Yeah. But that was one of the conflicts between the repos. One of the driver upgrade errors was that “kmod-nvidia” was too old. Because instead of looking at the locally built and installed package, it looked at NVIDIA’s old CUDA repo.

So excluding kmod-* nvidia-* from NVIDIA’s CUDA repo is a good way to get rid of everything problematic and only being able to install the old CUDA Toolkit, without risking any driver conflicts.

As for how someone on Fedora ends up installing old NVIDIA repos, the process is simple:

  1. First the user reads the CUDA section of Howto/NVIDIA - RPM Fusion which says " Please have a look on the dedicated CUDA Howto".
  2. Then they read the dedicated CUDA Toolkit section of RPM Fusion’s CUDA page: Howto/CUDA - RPM Fusion, which says “Please use the Official link: Link to NVIDIA’s website”.
  3. Then they go to NVIDIA’s CUDA Toolkit website: https://developer.nvidia.com/cuda-downloads
  4. Then they click “OS: Linux”, “Architecture: x86_64”, “Distribution: Fedora”, “Version: 37” (the only choice)". They might even follow those instructions.
  5. Then they realize that there’s no CUDA Toolkit 11 in the newest NVIDIA CUDA repo.

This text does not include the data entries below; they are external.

First-principles data

formula & space group & system & method & remark & result \\
\hline
α-Si3N4 & P31c & Na on Si's site, on the 6c site with 4 N neighbours at a mean 1.74 Å & r2SCAN with HSE06 band edges & an unsure finite-size correction; the host's gap may be too narrow & E(2−/3−) - E_VBM 3.38 eV; E_CBM - E(2−/3−) 2.75 eV \\
diamond cubic Si & Fd-3m & interstitial Zn, in its lowest form at each charge & r2SCAN & - & E(2+/+) - E_VBM 0.00 eV; pressure dependence of the (+2/+1) level above E_V, d(E_T − E_V)/dP -2 meV/GPa; pressure coefficient of E_C − ε(+2/+1) -15 meV/GPa \\
monoclinic InGaZnO₄ & P2/m, no. 10 & Re at the Ga position, cation-ordered structure, total magnetic moment 2 μB for q = +2 and 3 μB for q = +1 & HISS & this method missed its lab check & E(2+/+) - E_VBM 3.22 eV; E_CBM - E(2+/+) 0.83 eV \\
4H-SiC & - & Se at the C position, global-minimum configuration found for each charge state & HSE06 & not checked against measurements & E(+/0) - E_VBM 2.70 eV; pressure dependence of the (+1/0) level above E_V, d(E_T − E_V)/dP 5 meV/GPa; pressure coefficient of E_C − ε(+1/0) -3 meV/GPa \\
monoclinic HfO2 & P21/c & interstitial Fe & DD-RSH-CAM & a lower state may be missing; less sure for a partly filled d or f shell; this method missed its lab check & E(0/2−) - E_VBM 6.30 eV; E_CBM - E(0/2−) 0.48 eV \\
alpha-Al₂O₃ & R3̄c, no. 167 & interstitial C atom, N↑ − N↓ equivalent to 0 μB at q = +4 and 1 μB at q = +3, higher-lying local minimum at q = +3 & DD-r2SCAN & the same atoms are lower as another defect; an unsure charge correction & E(4+/3+) - E_VBM 6.98 eV; E_CBM - E(4+/3+) 3.17 eV \\
sinoite (Si₂ON₂) & - & Pt at the Si position & G₀W₀@r2SCAN + r2SCAN relaxation energies & spin-orbit coupling matters here, and is left out; less sure for a partly filled d or f shell; an unsure finite-size correction; the host's gap may be too narrow; not converged with the cell's size; not checked against measurements & E(2−/3−) - E_VBM 5.02 eV; E(3−/4−) - E_VBM 6.30 eV \\
vacancy of S in free-standing monolayer MoS2 (2H) under 2% biaxial compression & - & - & r2SCAN+rVV10 + SOC & such values missed their lab check & E(0/−) - E_VBM 1.59 eV; E_CBM - E(0/−) 0.33 eV; vacuum-aligned ε(0/-1) -4.44 eV \\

So they look again at NVIDIA’s CUDA Toolkit website.
  6. They see the link to “NVIDIA CUDA Toolkit Archive”: CUDA Toolkit Archive | NVIDIA Developer
  7. They pick the final release of CUDA Toolkit 11 (which is still required by very important AI projects like Microsoft ONNX for example): https://developer.nvidia.com/cuda-11-8-0-download-archive
  8. Again they click Linux, 64-bit, Fedora, and they see that the only choice is Fedora 35: https://developer.nvidia.com/cuda-11-8-0-download-archive?target_os=Linux&target_arch=x86_64&Distribution=Fedora
  9. So they Google the question and see that NVIDIA engineers say it’s no problem to use the older repo since it’s just a bunch of library files, and they aren’t specifically versioned to Fedora 35 and they work with newer drivers too.
  10. So then the final question is how to install CUDA Toolkit 11. There are three choices: https://developer.nvidia.com/cuda-11-8-0-download-archive?target_os=Linux&target_arch=x86_64&Distribution=Fedora&target_version=35
  11. One option is “runfile (local)” which is terrible because it’s impossible to uninstall it later since it just puts files all over the system, and it’s also a 5 gigabyte download which installs all kinds of extra, mostly-useless programs and libraries that you don’t want. Another option is “rpm (local)” which offers easy uninstall since RPM tracks its files, but is yet again an “all in one” bundle of 5 gigabytes of junk. The final option is “rpm (network)”, which is a repo that provides packages where you can pick exactly what you need.
  12. So of course you pick the network repo variant, and you are greeted with the instructions: https://developer.nvidia.com/cuda-11-8-0-download-archive?target_os=Linux&target_arch=x86_64&Distribution=Fedora&target_version=35&target_type=rpm_network
  13. The instructions didn’t look great, apart from the first line which adds the actual repo. The other lines talk about installing a DNF nvidia-driver module and installing CUDA itself. I didn’t want either of those. I just wanted the toolkit. So I just added the repo (the sudo dnf config-manager --add-repo ... line of their instructions).
  14. Then I ran sudo dnf install --refresh cuda-toolkit-11-8.
  15. And everything was fine until the actual RPM Fusion NVIDIA driver needed to update itself. Then DNF was looking at the outdated, identically-named driver packages of the old NVIDIA CUDA repo and failed to resolve dependencies.
  16. To fix that, edit /etc/yum.repos.d/cuda-fedora*.repo and add exclude=kmod-* nvidia-* to them, as mentioned here: Trouble installing proprietary nvidia driver - #28 by arcitec
  17. Now you have the native CUDA Toolkit library without any risk of RPM Fusion driver conflicts, since the old NVIDIA driver packages are filtered out.
  18. Swear a bit that NVIDIA always makes things complicated on Linux.